Hearing the words “I love you” delights the heart and soul. Unfortunately, many are inhibited to verbalize it. However, we can still say “I love you” in many ways. Here are five love languages according to Gary Chapman which can convey the words “I love you”.
1. Affirmation. Showing our appreciation and praises to people we love, especially to our children, establishes our love for them. Comments like: “Wow, that is something! ” or “ I am proud of you, I know you can do it.”, lift up the spirit and encourage a child to do more. It is sad that many parents, utter humiliating words when they get angry, even in the hearing of other people. Words like : “You are so hard-headed.” or “ You are good for nothing.” etc. Even wives sometimes make public statement about their husbands’ weaknesses – “ My husband is lazy, that is why we can’t get our our poverty.” These words only crush the spirit and paint dark clouds in a relationship,
2. Touch. A hug, a kiss or a pat in the back, are expressions of care and love. A child that is often hugged or kissed is a happy child. A wife feels happy when she is often greeted with a kiss by her husband. It is also healthy for children to see physical gesture of love in the family because it signals marital security and love in the home.
3. Giving of gifts. Giving of gifts is a thoughtful gesture that connotes: “ I am thinking of you” . Gifts need not be expensive and can be given anytime, not just during special occasions. It is always the thought that matters most. When we bring home something that our husband or children love, we make them feel special. When we give a pack of homemade cookies to an elderly church mate , she will feel loved.
4. Giving our time. Time is the best gift we can give to our loved ones. Time is precious to us, especially to those who are working full time. But the gift of time is an investment for a loving relationship. If we love our children, we should give our time to attend school meetings, answer their questions, tell them bedtime stories, or just talk with them about school happenings, etc. Likewise, if we love our wife/husband we should set aside some time to go out on a date or just do things together. The gift of time is the fuel that keeps the flame of love burning.

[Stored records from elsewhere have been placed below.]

compound, symmetry, case, method, remark, result
"Ru(0001), with a quarter layer of O in hcp hollows (2×2)", -, "C atom (bonded to H, O and 2 C) of intact adsorbed iPrOH, coverage 0.99 per nm²", PBEsol ΔSCF on r2SCAN+rVV10 geometries, not checked against measurements, "core-level C 1s binding-energy shift (relative to C bonded to H, O and 2 C in gaseous iPrOH, after adding the adsorbate-free surface's work function) -0.62 eV"
monoclinic HfO2, P21/c, "Zr on Hf's site next to interstitial N, charge +1, C1 symmetry", RPBE at r2SCAN's lattice, -, ⟨d(N–O)⟩ over 2 O neighbors of the defect N 1.493 Å
alpha-quartz SiO₂, "P3₂21, #154", "bismuth substitutional on silicon, total spin moment of 0 μB in the +1 charge state and 1 μB in the 0 charge state", r2SCAN meta-GGA, such energies were too low in their lab check, "vertical optical emission energy, conduction band to defect, charge +1 before capture 4.25 eV; E_abs for electron photoemission to the conduction band from q = 0 (vertical) 6.51 eV; classical (Franck-Condon) emission energy for radiative hole capture at charge 0 0.10 eV; vertical optical transition energy for hole ionization at q = +1 2.36 eV"
a-Al₂O₃ with an OH site density of 7.2 sites/nm², -, "reaction O-[C5H15N2Si]* + MoO2Cl2 → O-MoOCl2(O[C5H15N2Si])* at a full inhibitor layer of tris(dimethylamino)(methyl)silane (bound by SiMe(NMe2)3 + H* → SiC5H15N2* + C2H7N; 1.8 per nm²), 1.11 nm² slab cell, gas phase at 10 Pa", transition-state theory on rev-vdW-DF2//r2SCAN+rVV10, "not checked against measurements; one patch of a glass that a learned potential made; other bonds change too; the product can fall back, so it assumes a further step that takes 1 s; the slab has a lower form; with estimated vibrations", "log10 of net reaction events per site per second at 250 °C, disregarding competing reactions -9.0; log10 of net reaction events per site per second at 400 °C, disregarding competing reactions -10.1; log10 of net reaction events per site per second at 550 °C, disregarding competing reactions -10.8"
gaseous CoH2F, -, name: fluorodihydridocobalt, PBE0-D3(BJ)//ωB97X-D3(BJ), "not checked against measurements; a structure keeps a stray imaginary mode; not a one-electron transition, so may not be a spectrum's first strong band", VDE of the anion 3.20 eV
TiCl₂ on the mixed nitrogen/titanium-terminated TiN (100) surface, -, -, rev-vdW-DF2, -, "net adsorbate charge (Bader partitioning of the electron density) -0.17 e; adsorbate-induced work function change, one adsorbate per 1.07 nm² 0.68 eV; highest harmonic vibrational frequency of the adsorbate 415 cm^-1"
low-density a-InGaZnO₄ (ρ = 4.75 g/cm³), -, metal atom (of those within 4 Å) whose 1s level changes most at interstitial H (charge +1), r2SCAN ΔSCF, "not checked against measurements; a learned potential made the glass; without the cell's charged background, about 0.2 eV higher per unit of positive charge; some sites aren't minima in HSE06; some sites include a lasting rearrangement of the glass", "average Zn 2p chemical shift at 11 zinc sites from the mean zinc binding energy in the defect-free film 0.36 eV; min. ΔBE(Zn 2p) (11 Zn sites, vs. mean Zn BE of the defect-free film) -0.20 eV; Zn 2p core-level shift (CLS) from the mean Zn 2p BE of the defect-free film, maximum across the 11 sites that are Zn 0.91 eV; Zn 2p BE shift vs. the defect-free film's Zn mean (average of the 4 sites with 3 O as bonded neighbors) 0.63 eV; Zn 2p BE shift vs. the defect-free film's Zn mean (average of the 7 sites with 4 O as bonded neighbors) 0.20 eV"
a Si dangling bond (backed by two N and one O) near the interface of Si2N2O on Si(001), -, "3.5 Å into the amorphous Si2N2O from interface 1, total charge 0, reaction: Si• + HCl → Si-Cl + H", LC-ωPBE, one path at one site in one model; an end point may not be fully relaxed; the path dips below its start; not checked against measurements, "EIS − E(DB⁰) − E(HCl, gas) 1.21 eV"
reaction Rh(MeCp)(chd)(g) + 12 NH3(g) → Rh(s) + 12 HCN(g) + 39/2 H2(g), -, "chd: 1,3-cyclohexadiene", r2SCAN+rVV10//rev-vdW-DF2, "this method missed its lab check, putting depositions too far uphill", "ΔEel for the reaction 28.35 eV; ΔG_rxn (200 °C, each gas at 1 bar) 11.91 eV; ΔG_rxn (300 °C, each gas at 1 bar) 9.42 eV; ΔG_rxn (400 °C, each gas at 1 bar) 6.88 eV"
reaction SiI2N(C(CH3)(NCH3))(CH3)* → SiIN(C(CH3)(NCH3))(CH3)* + I* on Sc/Si-terminated ScSi(010) (axes c < a < b), -, -, rev-vdW-DF2, this method missed its lab check; the program warned about an electronic state; the saddle is mainly another motion than the bond's breaking, "forward barrier Ea,fwd, referenced to the adsorbed reactant 0.05 eV"
a-InGaZnO (In:Ga:Zn = 4:2:3), -, "O atom (bonded to 2 In, 1 Ga and 1 Zn; 2.28 Å from the defect) at an O vacancy holding one H (charge -1; as H on metal; the missing O was bonded to 2 In and 2 Zn; nearest metals Zn at 1.8 Å, Zn at 1.9 Å, In at 2.1 Å, In at 2.5 Å and Zn at 3.6 Å)", r2SCAN meta-GGA, "such values missed their lab check; a learned potential made the glass; it may ionize in a larger cell; metals trap two of the electrons, and in HSE06 such forms are almost never as stable as charge +1", ¹⁷O C_Q 1.19 MHz; quadrupole asymmetry parameter η 0.15
gas-phase ion-pair dissociation e⁻ + MnCl(CO)₃ → Mn(CO)₃⁺ + Cl⁻ + e⁻, -, -, PBE0-D3(BJ)//ωB97X-D3(BJ), not checked against measurements, thermodynamic energy threshold E_thr at 0 K 7.09 eV
gas-phase reaction MoOCl → MoCl + O, -, -, r2SCAN+rVV10//PBE0-D3(BJ), not checked against measurements, reaction enthalpy at 298 K 615.6 kJ/mol
monoclinic YAl₃N₄ (yttrium aluminum nitride), "Cm, #8", "interstitial carbon, atomically ordered alloy", r2SCAN meta-GGA, -, Bader charge of the C atom in charge state +4 1.60 e; Bader charge of the C atom in charge state +2 0.46 e; Bader charge of the C atom in charge state +1 -0.15 e; Bader charge of the C atom in charge state 0 -0.80 e; Bader charge of the C atom in charge state -1 -1.43 e; Bader charge of the C atom in charge state -2 -1.87 e
splitting of adsorbed SiI₃CH₃ into adsorbed SiI₂CH₃ and one iodine adatom on the silicon-terminated (210) face of TiSi (axis lengths b < c < a), -, -, r2SCAN+rVV10//rev-vdW-DF2, the same calculation in rev-vdW-DF2 missed its lab check; an adsorbate has partly split; the saddle is mainly another motion than the bond's breaking, "forward barrier Ea,fwd, referenced to the adsorbed reactant 0.01 eV"
the gas-phase dissociative ionization e⁻ + CH2SiH3 → SiH2CH2⁺ + H + 2 e⁻, -, parent molecule: silylmethyl radical, CCSD(T)//ωB97X-D3(BJ), not checked against measurements, thermodynamic energy threshold E_thr at 0 K 11.12 eV
interstitially incorporated Be in amorphous Si₃N₄, -, average of the lowest-energy sites of the cells, PBEsol on r2SCAN geometries, not checked against measurements; a learned potential made the glass; the guest binds to a flaw of the glass in some cells, (0/2+) defect level above the top of the valence band 1.36 eV
neutral Ar atom interacting with a neutral Hf atom in vacuum, -, "ΔE = E_pair − ΣE_atom, lowest electronic state identified", scalar-relativistic ωB97M-V, not checked against measurements, interaction energy at a separation of 0.3 Å 7537.8 eV; interaction energy at a separation of 0.35 Å 5029.7 eV; interaction energy at a separation of 0.4 Å 3476.1 eV; interaction energy at a separation of 0.45 Å 2441.5 eV; interaction energy at a separation of 0.5 Å 1744.7 eV; interaction energy at a separation of 0.6 Å 954.5 eV
CH₃C(O)O + O → CH₂C(O)O + OH reaction with all species adsorbed on Ir(211), -, -, rev-vdW-DF2, -, "d(C–H) at the transition state for the bond being cleaved 1.59 Å; length of the forming H-O bond in the transition state 1.13 Å; transition-state imaginary-mode wavenumber with immobile slab atoms, sign dropped 790 cm^-1; Bader charge on the adsorbate in the transition state (net) -1.28 e; ZPE difference between transition state and initial state -0.15 eV"
bulk Si (Fd-3m) containing Te_Si defects at a site fraction of 0.781% (3.9×10²⁰ cm⁻³), -, "periodically repeated neutral dopants, lattice constants fixed at the undoped r2SCAN values, no SOC", TASK on r2SCAN geometries, the same calculation in HSE06 missed its lab check, "calculated carrier-induced bandgap shift at matched electron density (undoped host, uniform neutralising background) -0.018 eV; conductivity effective mass of the undoped host with an equal electron concentration in jellium 0.347 m_e; unscreened plasma energy ħω_p of the undoped host at the same electron density in jellium 1.75 eV"
splitting of chemisorbed HBr into bromine and hydrogen adatoms on Mo(110) pre-covered by bromine at 3.6 atoms/nm², -, periodic surface cell of 1.12 square nanometres, optB88-vdW//rev-vdW-DF2, the same calculation in rev-vdW-DF2 missed its lab check on clean surfaces' barriers; the saddle is mainly another motion than the bond's breaking; the clean surface's value is doubtful, "TS energy shift, covered minus clean surface, gas-referenced -0.06 eV"
Si(100) (2×1) reconstructed surface with every dimer atom capped by one H, -, "reaction Si-H* + Hf(MeCp)2Me2 → Si-Me* + HfH(MeCp)2Me (Hf(MeCp)2Me2 = dimethylbis(methylcyclopentadienyl)hafnium), 1.18 nm² slab cell, gas phase at 10 Pa", transition-state theory on ωB97M-V//r2SCAN+rVV10, r2SCAN+rVV10 missed its lab check on sticking probabilities; crowded by its periodic images; with estimated vibrations, "log10 of the first-order rate constant for reaction of the adsorbed species, in s⁻¹, at 250 °C -1.0"
gaseous InF3(PMe3), -, name: trifluoro(trimethylphosphine)indium, ωB97M-V//ωB97X-D3(BJ), not checked against measurements, IE_v 10.63 eV; adiabatic ionization energy (cation is a weakly bound complex of fragments) 8.98 eV; adiabatic electron affinity EA_ad 1.06 eV; VDE of the anion 2.52 eV
"H_i defect in amorphous Ga-Zn oxide, cation ratio Ga:Zn = 1:2", -, "156-atom supercell, sample 6", r2SCAN + transition-state theory, "a learned potential made the glass; the activation energy is too high, to judge by measurements; a lower path may be missing", "activation energy for defect diffusion (charge +1, 100–400 °C) 1.17 eV; log D0 (base 10, D0 in cm²/s) from the Arrhenius relation D = D0 exp(-Ea/kT), q = +1, 100 to 400 °C -0.5"
neutral O atom interacting with a neutral La atom in vacuum, -, "lowest electronic state found, head-on collision, vs. center-of-mass energy", scalar-relativistic MP2, "not checked against measurements; less sure, as one determinant describes the pair poorly; the basis may hold a barely bound electron too tightly", closest-approach distance at 3000 eV 0.3125 Å
amorphous Si3N4 with 4.3 NH2 and 4.3 NH per nm², -, "Mo(CO)6 adsorbed on a full inhibitor layer of 1,2,4-triazole (bound by triazole + NH2* → C2H2N3* + NH3; 3.4 per nm²), less one molecule per cell,, 1.16 nm² cell", r2SCAN+rVV10, one patch of a glass that a learned potential made; the slab has a lower form, "shortest O–H distance between the molecule and the surface (O in the molecule, H in the surface) 2.37 Å; precursor Mo height above the top non-hydrogen atom of the undisturbed layer 1.2 Å; net Bader charge of the adsorbed molecule -0.03 e"
bare GaN(10-10) surface, -, "Cl atom (in C2H6ClSi; bonded to Si, and to Ga of the surface) of reacted SiMe3Cl (split into C2H6ClSi (on Ga and N) and CH3 (on Ga)), areal coverage of 1.01 per square nanometer", PBEsol ΔSCF on r2SCAN+rVV10 geometries, not checked against measurements; other products may be lower, Cl 2p3/2 binding energy minus that of Cl bonded to Si in gaseous SiMe3Cl -0.11 eV
polar orthorhombic (Pca21) ZrO2 with Ce on 6.25% of the cation sites, -, "(001) film at 0% biaxial strain, one quasi-random Zr30Ce2O64 cell, single domain, axis 1 the long one and 3 along the polarization as counted from fluorite", r2SCAN+rVV10, not checked against measurements, piezoelectric modulus e33 -1.77 C/m²; piezoelectric modulus e31 -1.63 C/m²; piezoelectric modulus e32 -1.92 C/m²; piezoelectric modulus e15 -0.22 C/m²; piezoelectric modulus e24 0.73 C/m²
cubic intermetallic NiAl, "Pm-3m, #221", argon hopping between interstitial positions, r2SCAN+rVV10 + harmonic transition-state theory on rescaled r2SCAN geometries and vibrations, "not checked against measurements; the small cell strains the interstitial, raising its energy; the small cell strains the saddle, raising its energy; most of the impurity would be trapped at vacancies, so a measured diffusivity would be lower", log10 of the diffusion coefficient in m²/s at 100 °C -9.4; log10 of the diffusion coefficient in m²/s at 400 °C -8.4; log10 of the diffusion coefficient in m²/s at 800 °C -7.9; apparent activation energy of the diffusion coefficient at 400 °C 0.16 eV; log₁₀ of the diffusivity prefactor in m²/s at 400 °C -7.2
organosilicate glass (SiCOH) with 25% of its bridges as Si-CH₂-Si (Si₃₂C₁₆O₄₈H₃₂ model), -, "one NH3 molecule, static structure, most stable location in one simulation box, center-to-nearest-atom distance in undisturbed glass: 2.22 Å, shortest H···H contact: 2.28 Å", r2SCAN+rVV10, the glass is a bond-switching model, 7th highest harmonic frequency of the guest (host atoms fixed) 300 cm^-1; 8th highest harmonic frequency of the guest (host atoms fixed) 250 cm^-1; 9th highest harmonic frequency of the guest (host atoms fixed) 180 cm^-1; 10th highest harmonic frequency of the guest (host atoms fixed) 160 cm^-1; 11th highest harmonic frequency of the guest (host atoms fixed) 100 cm^-1; 12th highest harmonic frequency of the guest (host atoms fixed) 70 cm^-1
gas-phase reaction NH2F → NHF + H, -, -, a collision-limit estimate on ωB97M(2)//PBE0-D3(BJ), not checked against measurements, log₁₀ of the upper-bound high-pressure-limit rate coefficient in s⁻¹ at 200 °C -24.9; log₁₀ of the upper-bound high-pressure-limit rate coefficient in s⁻¹ at 300 °C -17.6; log₁₀ of the upper-bound high-pressure-limit rate coefficient in s⁻¹ at 400 °C -12.5
appearance of Br⁺ from gaseous SbOBr under electron impact (co-products: SbO + 2 e⁻), -, -, B2GP-PLYP-D3(BJ)//ωB97X-D3(BJ), not checked against measurements, thermodynamic energy threshold E_thr at 0 K 14.50 eV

5. Acts of Service. Doing things for our loved ones is another expression of love. This can take many forms. A husband who helps the wife in doing household works not only eases the work load but also sends a strong love signal to the wife. The wife who runs errands for the husband is likewise sending the same message: “I am doing this for you because I love you”.
For this month of love, we can try to practice one or more of these love languages. Soon we will be receiving signals of love as well… because love begets love!